Both Bank of America (BAC) and Citigroup (C) tell us that it looks like all is not well short term, as if the market cares about 2015 right now when 2014 numbers have to be cut. Fortunately, not every bank's stumbling and the demand remains. Still, it's not the kind of action that inspires.
Then there's McDonald's (MCD). When I think of this company, I think of a hapless quarterback about to be sacked again and again by blitzing safeties from Europe, blitzing linebackers from Europe and, of course, defensive tackles who are just mauling the company forcing it to put up horrendous numbers. When I think of McDonald's I think of Kesha and Pit Bull, singing "It's going down, I'm yelling timber, you better move, you better dance." But McDonald's is like a quarterback that can do neither. I don't even know if you can call it blindsiding when every side is blind.

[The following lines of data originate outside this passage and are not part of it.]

Simulation summary

## Cr1 N4 Zr3 (No. 12), at 10 GPa
DFT-PBEsol results
electronic density of states near the Fermi level (within about 0.4 eV): 0.368 states/eV per atom

## vacancy-ordered double perovskite Cs$_{2}$SnCl$_{6}$, +0.8% uniaxial strain along [001]
r2SCAN+D3(BJ) results
average volume per atom: 30.6 Å^3/atom
observed: unstrained Cs2SnCl6 (Fm-3m): volume = 30.97 Å³/atom (diffraction)

## Ga1 N4 Sc3 (No. 166)
WC results
theoretical VBM–CBM gap: 0.45 eV

## In1 Sb1 Te3, nanosheet
BLYP results
remark: doubtful
ionization potential: 4.86 eV

## Ag1 Au1 Zn2 (No. 225)
PET-MAD-S 1.6 (machine-learned potential) results
average volume per atom: 15.6 Å^3/atom
observed: volume = 15.60 Å³/atom (diffraction)

## rutile MgF2 (P42/mnm), -1.5% uniaxial strain along [100]
DFT-PBEsol results
average volume per atom: 10.8 Å^3/atom
observed: unstrained MgF2 (P42/mnm): volume = 10.87 Å³/atom (diffraction)

## Cs1 Ga1 O6 Re2 (No. 123), -3% biaxial strain in the (001) plane
PET-OMat-S (machine-learned potential) results
average volume per atom: 13.1 Å^3/atom

## Li6TaNbO16 (C2)
DFT-PBE results
heat of formation: -1.42 eV atom⁻¹

## O6 Pb2 Sn1 Ti1 (No. 14), +3% biaxial strain in the (001) plane
HSE03 results
theoretical min. direct gap: 2.519 eV

## Hf1 Mo1 N2 (No. 187)
DFT (LDA) results
electronic density of states near the Fermi level (within about 0.2 eV): 0.609 states/eV per atom
average v$_{F}$: 3.011 10⁵ m/s

## ZrO2 (P42/nmc), -2.4% biaxial strain in the (001) plane
DFT-PBEsol results
unit cell dimension a: 3.501 Å
unit-cell parameter c: 5.237 Å
mass per unit volume: 6.376 g/cm3
mean nearest-neighbour (NN) spacing: 2.054 Å
minimum first-shell distance around O: 2.054 Å
largest O–ligand distance in the first coordination shell: 2.054 Å
observed: unstrained ZrO2 (P42/nmc): a = 3.596, c = 5.177 Å (diffraction); unstrained ZrO2 (tetragonal, P42/nmc): density = 6.1 g/cm³ (high-temperature form)

## C1 Ge1 Si2 (No. 187), at 1 GPa
rVV10 results
unit cell dimension a: 3.638 Å
unit-cell parameter c: 7.324 Å
mass per unit volume: 2.785 g/cm3
mean nearest-neighbour (NN) spacing: 2.101 Å
minimum first-shell distance around Ge: 2.101 Å
largest Ge–ligand distance in the first coordination shell: 2.101 Å

## F4 K1 Mn1 Na1 (No. 107)
DFT-PBEsol results
heat of formation: -2.50 eV atom⁻¹

## As1 Ga3 P1 Sb1 (No. 156)
DFT-PBE results
mass per unit volume: 4.872 g/cm3
mean nearest-neighbour (NN) spacing: 2.474 Å
unit cell dimension a: 4.123 Å
unit-cell parameter c: 10.12 Å
⟨d$_{NN}$⟩ (Ga site, 4-fold coordination): 2.529 Å

## ScBi2RuO6 (R3)
SCAN results
electronic density of states near the Fermi level (within about 0.2 eV): 0.399 states/eV per atom
spin polarisation near the Fermi level: -99.98 %
maximum site-projected spin moment: 0.776 μB

## Al2 Pd3 Ti1 (No. 164)
PET-OMat-S (machine-learned potential) results
average volume per atom: 15.1 Å^3/atom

r2SCAN+D3(BJ) gives a (010)-oriented surface of orthorhombic Cs$_3$NaTe$_4$ (space group Immm, orthorhombic) (12.9-Å-thick slab) (remark: doubtful: it includes the strain energy of another functional's geometry) an E$_{surf}$ of 0.35 J m⁻². DFT-r2SCAN predicts that a (100)-oriented surface of tetragonal CoIrTi$_6$ (space group I4/mmm, tetragonal) (10.6-Å-thick slab) (remark: doubtful) has an E$_{surf}$ of 1.97 J m⁻².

Or how about Spirit Air (SAVE), one of my absolute favorites, which reported a traffic number of 15.7% growth, but a 17.9% traffic increase, enough of a so-called shortfall to merit a downgrade from Raymond James. That's sent the stock down 9-10%. It felt like the safety the 'Hawks put on Peyton Manning to start last year's Super Bowl. Something that happened to an airline, a group that you least expected to be hammered given the endless decline in jet fuel prices. Of course the whole airline group got crushed on this one.
Finally, there's Conns (CONN), a home appliance specialty retailer based in Texas that pulled off a quadruple whammy: big miss on earnings, gigantic increase in customer bad debt, a withdrawal of its forecast and the departure of its CFO immediately. When I saw this one I just said this is gonna be a beatdown to end all beatdowns. This isn't a game, it's a Call of Duty rousting with the stock falling an astounding 41%. Of course it doesn't help that Conns has a Texas address because it made you think that the oil apocalypse that comes with the fall from $100 to $63 is already upon us and Texans are defaulting on their big-screen TVs, mattresses and stoves.
Now, I don't expect a gigantic decline and I like the fact that tech has been turning delightfully, like some sort of regrouping and adjusting that comes after the half. After all, the Nasdaq just went positive. But there's a lot of time left in the game. A fumble and the Legion of Boom beckons. Give it some time.